Alex Schwindt is an independent filmmaker based in Raleigh, North Carolina. On a recent shoot at Duke University’s Goodman Chapel the lighting was beautiful, but impossible nearly impossible to film. He explains, “The stage area is back lit by windows that are probably 100-foot wide by 40 foot tall. And then on the far wall is another set of windows. And we rolled in and we were shooting the scene and it was the first beautiful day of spring. It was, the sky was blue. The trees had bloomed and the light outside the windows was just gorgeous, but it was crazy bright. And so, we had a hard choice. We had to decide, are we going to expose for the people in the room? Or are we going to expose to the sky and really underexpose the people we were supposed to be filming?”
Learn more about how a single lighting fixture can offer a wide range of solutions for filmmakers in this DAVE.video interview with Filmmaker, Alex Schwindt, Randy Ready, Specification Sales Manager with ARRI and Brian Blackmore, editor of Church Production.
But Schwindt just happened to have new piece of lighting equipment that he was reviewing for Church Production Magazine – the ARRI Orbiter. “So, we weren't really planning to use the Orbiter, but we had it with us. We threw the Orbiter up quickly. I think in four minutes we threw a diffusion panel in front of it and just punched through it. And we were competing with the sun and it worked! We didn't lose the sky. We didn't lose with people. We were probably shooting from 30 feet away, just kind of pretending like we had another wall of windows with this light, and we didn't have to choose between the sky and the people. And I can count on no fingers the number of time a single light source has ever let me do that. So that was a surprise. That was really great.”

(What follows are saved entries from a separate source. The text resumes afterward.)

MgNb2Cd3SiO11 (P63mc)
functional: ML-DFT (r2SCAN)
zero point energy: 68.3 meV/atom

Lu2ZnO4 (Cmc21, orthorhombic)
functional: ML-DFT (r2SCAN)
zero point energy: 56.9 meV/atom

Ca6Y2As3PSe4 (P4/mmm, tetragonal)
functional: ML-r²SCAN+rVV10
zero point energy: 29.4 meV/atom

Na4Al3Ge3O12F (P-43n, cubic)
functional: ML-DFT (r2SCAN)
zero point energy: 74.7 meV/atom

Ba4MgTi2O10 (Cmce, orthorhombic)
functional: ML-r²SCAN+U
zero point energy: 56.1 meV/atom

K2Rb4Th3As6O24 (Cm, monoclinic)
functional: ML-DFT (r2SCAN)
zero point energy: 62.6 meV/atom

YAuO3 (Pbcm)
functional: ML-DFT (r2SCAN)
zero point energy: 62.2 meV/atom

MnGaCrO4 (Imma, orthorhombic)
functional: ML-r²SCAN+U
zero point energy: 70.8 meV/atom

CeSnPN (R-3m, rhombohedral)
functional: ML-DFT (r2SCAN)
zero point energy: 40.5 meV/atom

CrSi11O25 (P2, monoclinic)
functional: ML-DFT (r2SCAN)
zero point energy: 102 meV/atom

BaAl4S7 (Pmn21, orthorhombic)
functional: ML-DFT (r2SCAN)
zero point energy: 48.7 meV/atom

NdInS (Pnma, orthorhombic)
functional: ML-DFT (r2SCAN)
zero point energy: 25.9 meV/atom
Properties predicted by machine learning for possibly hypothetical materials (not simulated directly)

We ran ML-r2SCAN on Tl2Bi (space group P-3m1) and found that its ρλ along the most favorable axis is 12 ×10⁻¹⁶ Ω m².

- amorphous B47Si39Ba14 oxynitride with 50% N: ML-r²SCAN+rVV10 (remark: a learned potential made the glass) mass density (ρ) 2.9 g/cm^3
- Ta7Fe7Ni3Ru14Pt5 (space group P4/mmm): ML-DFT-r2SCAN ΔH_f -0.3 eV/atom
- YCu5 (space group P6/mmm), (10-10) surface: ML-RPBE RPBE adsorption energy of C 2.4 eV
- Rb2MgCl4 (space group Pnma): ML-DFT-r2SCAN electronic contribution to the dielectric constant from r2SCAN 2.3
- ZrRhRuGe (space group F-43m), rhodium–ruthenium anti-site defect pair, charge: 0: ML-DFT-r2SCAN swap energy ΔE_swap for two nearby atoms -0.3 eV
- Na5(AsO4)Se (space group P4/nmm): ML-DFT-r2SCAN average electron effective mass 0.4 mₑ
- melt-quenched amorphous La-B-Al-O (cation ratio La:B:Al = 44:43:13): ML-r²SCAN+rVV10 (remark: a learned potential made the glass) tensile modulus 74 GPa
- Ag5InF8 (space group I-4), (1 0 3) surface plane, from the bulk band edges: ML-DFT-HSE06 ionization energy 7.4 eV
- amorphous As37Ge30Te33: ML-r²SCAN+rVV10 (remark: a learned potential made the glass) E_form 0.1 eV/atom
- Ho2CoGe6 (space group Cmce): ML-DFT-r2SCAN orientation-averaged linear expansion coefficient α(300 K) 12 ppm/°C
- largely disordered MgHf on amorphous HfO2 with 2 O/nm² between them: ML-DFT-r2SCAN (remark: a learned potential made the glass) unrelaxed W_ad 3.5 J/m^2
- manganese (space group I-43m), dilute limit of S doping: ML-DFT-r2SCAN enthalpy of dissolution of the solute from its elemental form -0.6 eV
- K3Mg2MnF9 (space group P-3m1): ML-r²SCAN+U hole effective mass 18 mₑ
- MnIBr (space group P21/c): ML-DFT-HSE06 estimated band gap 3.9 eV
- melt-quenched amorphous AlLaHfON (28.3 at.% Al, 6.8 at.% La, 4.8 at.% Hf, 55.9 at.% O and 4.2 at.% N): ML-DFT-r2SCAN (remark: a learned potential made the glass) ε(0) 13
- Ti3CAu (space group Cmcm), (1 3 0) surface plane: ML-RPBE RPBE adsorption energy of O -2.8 eV
- P63/mmc Zr(0001) on Pnma CaSnO3(010): ML-r²SCAN+rVV10 with HSE06 band edges (remark: this method failed a lab check) n-type Schottky barrier height 0.2 eV
- Cs2RbAu3F12 (space group R-3): ML-DFT-r2SCAN average electron effective mass 16 mₑ
- C11H4O3S2 (space group P-3): ML-r²SCAN+rVV10 average electron effective mass 4 mₑ
- SrHf0.5Ti0.5O3/Ba0.5Ca0.5TiO3 on La0.5Bi0.5In0.5Y0.5O3(001): an ML model of a dielectric-dependent hybrid + spin-orbit coupling (remark: this method failed a lab check) valence band lineup (SrHf0.5Ti0.5O3 measured from Ba0.5Ca0.5TiO3) -0.4 eV
- VTa2Ge (space group Fm-3m), (111) surface: ML-r²SCAN+rVV10 WF 4.4 eV
- Hf2V3Ge4 (space group P21/c): ML-DFT-r2SCAN free-carrier plasma frequency 2.4 eV
- Zr2Pt9Au (space group Cm): ML-DFT-r2SCAN free-carrier plasma frequency 3.5 eV
- IrO2(110)/1L-ZrSe3 junction: ML-r²SCAN+rVV10 with HSE06 band edges (remark: this method failed a lab check) n-type Schottky barrier height 0.4 eV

compound	functional	remark	unrelaxed work of separation [J m-2]
crystalline In3NbC4 on amorphous ZrO2 with 7 O/nm² between them	ML-r2SCAN	a learned potential made the glass	2.72
crystalline Zr3TaC4/a-HfO2 interface	ML-r2SCAN	a learned potential made the glass	1.77
Sb3Ni/a-HfO2 interface, with 7 interfacial O atoms per nm²	ML-r2SCAN	a learned potential made the glass	2.30
crystalline Hf3TaN4/a-HfO2 interface	ML-r2SCAN	a learned potential made the glass	1.41
Co3Ni/a-ZrO2 interface	ML-r2SCAN	a learned potential made the glass	1.94
crystalline TaTc/a-ZrO2 interface	ML-r2SCAN	a learned potential made the glass	3.31
AuCa on amorphous Al2O3 with 2 O/nm² between them	ML-r2SCAN	a learned potential made the glass	2.31
largely disordered PtY on amorphous Al2O3 with 4.5 O/nm² between them	ML-r2SCAN	a learned potential made the glass	3.28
WTiB3 (No. 63)
functional: ML-r2SCAN
permittivity at 633 nm (ε1): -1.2

Ti2BiSe6 (No. 189)
functional: ML-r2SCAN+rVV10
magnetic moment: 0.000 μB/atom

Crystal  Method  Remark  Electron barrier [eV]
Nb3Ge/Ge(111) interface  ML-r2SCAN with HSE06 band edges  this method failed a lab check  0.5
Sc2Pt/Si(111) interface, with Al segregated at the interface  ML-r2SCAN with HSE06 band edges  this method failed a lab check  0.3
RhGa/InAs(110) interface  ML-r2SCAN with HSE06 band edges  this method failed a lab check  -0.4
TiPt3/O-terminated diamond(100) interface  ML-r2SCAN with HSE06 band edges  this method failed a lab check  3.2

"...we were competing with the sun and it worked!" - Alex Schwindt, filmmaker
Randy Reed is the sales manager with ARRI lighting and he explains that the Orbiter is much more than a very bright light. He says many call it the Swiss Army Knife of lighting. “One minute it can be an open faced 60-degree light with a hard light coming out of it with sharp shadows. The next minute, it can be a light with a Chimera Dome on it and doing an interview with it. And then it’s got all kinds of sensors and things like that on it,” Reed says. “You can bring it into any room. And if you don't know what the color temperature is in that room, it's got a sensor on top of the fixture and you can go into the menu and turn it on and it will turn the light to whatever the color temperature is in the room. So that makes it a lot easier trying to figure out and get your camera light balanced.”
"The ambient light color temperature sensor is a differentiator that I've never seen on a light and I loved it." - - Alex Schwindt, filmmaker
Schwindt says the color temperature sensor and matching features were one of his favorites on the Orbiter. “One of the things that really impressed me, I do a lot of documentaries and so the ambient light feature where it would just kind of give us a reading of the room and tell me what the color temperature in the room was, was really impressive,” he says. “I could basically turn on the light, use that feature and then just dial in the amount of light. And the matching was really fantastic. And that's one of those features that kind of seems like an extra cool bonus add on if you're doing independent fixture filmmaking, where you're running fast, or you’re doing a documentary, that's a differentiator that I've never seen on a light and I loved it. I was very, very impressed. It was very functional and worked really well.”